Two Identical Projects?
The first thing I wanted to understand about this projects was simple: why two separate projects? I found that the reason for this was that they had a slightly different way to approach the handling of their leads, depending on the country of origin for the leads. All of the leads were treated the same, with the exception of commercial leads from Argentina, which were treated slightly different in a couple of steps of the processing.
This resulted in almost two identical copies of the same library. In an effort to avoid this, I decided to use object inheritance.
The Power of Object Inheritance
As this client already had a Laravel app already running, I decided to use it to save time on the setup and rewrote the library in PHP. Otherwise, I suppose Python would’ve been nice as well. (What would you have used?)
In order to tackle the problem of having two separate projects, I created one father class for the library with all the functionality and another special class that extended this father class.

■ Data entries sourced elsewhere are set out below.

{"formula": "NaRbAu2", "sg": "P4/mmm", "xc": "r2SCAN+D3(BJ)", "cell volume per atom [Å³ per atom]": 26}
{"formula": "GeS2", "sg": "P63mc, No. 186", "xc": "r2SCAN+D3(BJ)-ATM", "cell volume per atom [Å³ per atom]": 20, "experimental value": "GeS2 (I-42d): volume = 22.88 Å³/atom (diffraction)"}
{"formula": "VS2", "sg": "P63mc", "xc": "HSE06+D3(BJ)", "remark": "not the ground state; doubtful", "cell volume per atom [Å³ per atom]": 16}
{"formula": "InNb2C", "sg": "R-3m, No. 166", "xc": "TM", "cell volume per atom [Å³ per atom]": 16}
{"formula": "ZrMoS4", "sg": "R3m", "xc": "optB88-vdW", "cell volume per atom [Å³ per atom]": 20}
{"formula": "Mg2LiCuV2O8", "sg": "Amm2", "xc": "r2SCAN", "cell volume per atom [Å³ per atom]": 11}
{"formula": "Cd2MgBeTe4", "sg": "P-42m, No. 111", "xc": "r2SCAN+D3(BJ)", "cell volume per atom [Å³ per atom]": 31}
{"formula": "Rh5Mo3", "sg": "Amm2, No. 38", "xc": "r2SCAN", "cell volume per atom [Å³ per atom]": 14}
{"formula": "Ac2Cs2SeS3", "sg": "Pm, No. 6", "case": "under uniaxial strain of +1.6% in the [100] direction", "xc": "PET-MAD-S 1.6 (machine-learned potential)", "cell volume per atom [Å³ per atom]": 36}
{"formula": "ZnAgPt2", "sg": "Pmmm, No. 47", "xc": "HSEsol+SOC", "cell volume per atom [Å³ per atom]": 15}
{"formula": "Mg2CdZnO4", "sg": "P4mm", "xc": "r2SCAN", "cell volume per atom [Å³ per atom]": 11}
{"formula": "Sc2SbSe", "sg": "R-3m, No. 166", "xc": "r2SCAN", "cell volume per atom [Å³ per atom]": 23}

Simulation summary

r²SCAN predicts that tetragonal LaOsSi3 [I4mm, #107] has an a-axis plasma energy of 3.6 eV and a plasma energy along the c axis of 5.0 eV.
r²SCAN predicts that M'-TmTaO4 has a specific heat at constant volume at 298 K of 0.273 J/g·K.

Calculated properties

GaAg2CaS4 in I-42m, tellurium substituting for sulfur, 1 in 16
functional: OFR2
density of states N(E) averaged over approximately EF ± 0.4 eV: 0.227 states/eV per atom

NbS in P3m1
functional: r²SCAN+rVV10
density of states N(E) averaged over approximately EF ± 0.4 eV: 0.565 states/eV per atom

- amorphous SiO2 of ordinary density, built by bond switching, one H2 molecule, at one cell's bottleneck, centred 2.37 Å from the nearest atom of the undisturbed glass, closest contact H to O 2.23 Å: r2SCAN on r2SCAN+rVV10 geometries (remark: the same calculation in r2SCAN+rVV10 missed its lab check on average over such films; the glass is a bond-switching model; what the saddle joins is unconfirmed) energy barrier for permeation from the gas phase to the highest saddle point on the most favourable path through the glass 0.23 eV, activation energy for diffusion, from the most stable site to the top of the easiest path through the glass 0.26 eV
- organosilicate glass (SiCOH) with CH3/Si = 2/3 (Si27C18O45H54 model), one CH4 molecule, at one supercell's bottleneck, with a closest H–H contact of 2.03 Å and its centre 1.69 Å from the nearest atom of the empty host: rev-vdW-DF2 on r2SCAN+rVV10 geometries (remark: not checked against measurements; the glass is a bond-switching model) energy barrier for permeation from the gas phase to the highest saddle point on the most favourable path through the glass 0.64 eV, activation energy for diffusion, from the most stable site to the top of the easiest path through the glass 0.80 eV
Mg3Pd4Pt3P2 (space group No. 65) / DFT-r2SCAN / imaginary part of the dielectric constant due to interband transitions at 3 eV: 10 / imaginary part of the dielectric constant due to interband transitions at 5 eV: 4.9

Here's the parent class with all the functionality for handling the leads:
class LeadsHandler {
public $leadId;
public function __construct($leadId) {
$this->leadId = $leadId;
}
//This is the function that is different for the special case:
public function message(){
echo "I'm the global leadsHandler";
}
//..
/* OTHER VERY IMPORTANT FUNCTIONS THAT EVERY LEAD HANDLER HAS IN COMMON */
//..
}
Here's the class I used for the special case:
//For this class, the function message has been rewritten so that it does a different specific action, but all the other functionalities from the parent class will be the same.
class ArgentinaLeadsHandler extends LeadsHandler {
public function message() {
echo "Che, I'm the Argentinian leads handler!";
}
}
If we try it, we get this:
//These are hardcoded example values. In the real project, we got them through HTTP REST Requests.
$leadCountry = 'Japan';
$leadId = 'AABB12345';
if ($leadCountry == 'Argentina'){ //this is False
$leadHandler = new ArgentinaLeadsHandler($leadId);
}else{
$leadHandler = new LeadsHandler($leadId);
}
$leadHandler->message(); //This prints "I'm the global leadsHandler"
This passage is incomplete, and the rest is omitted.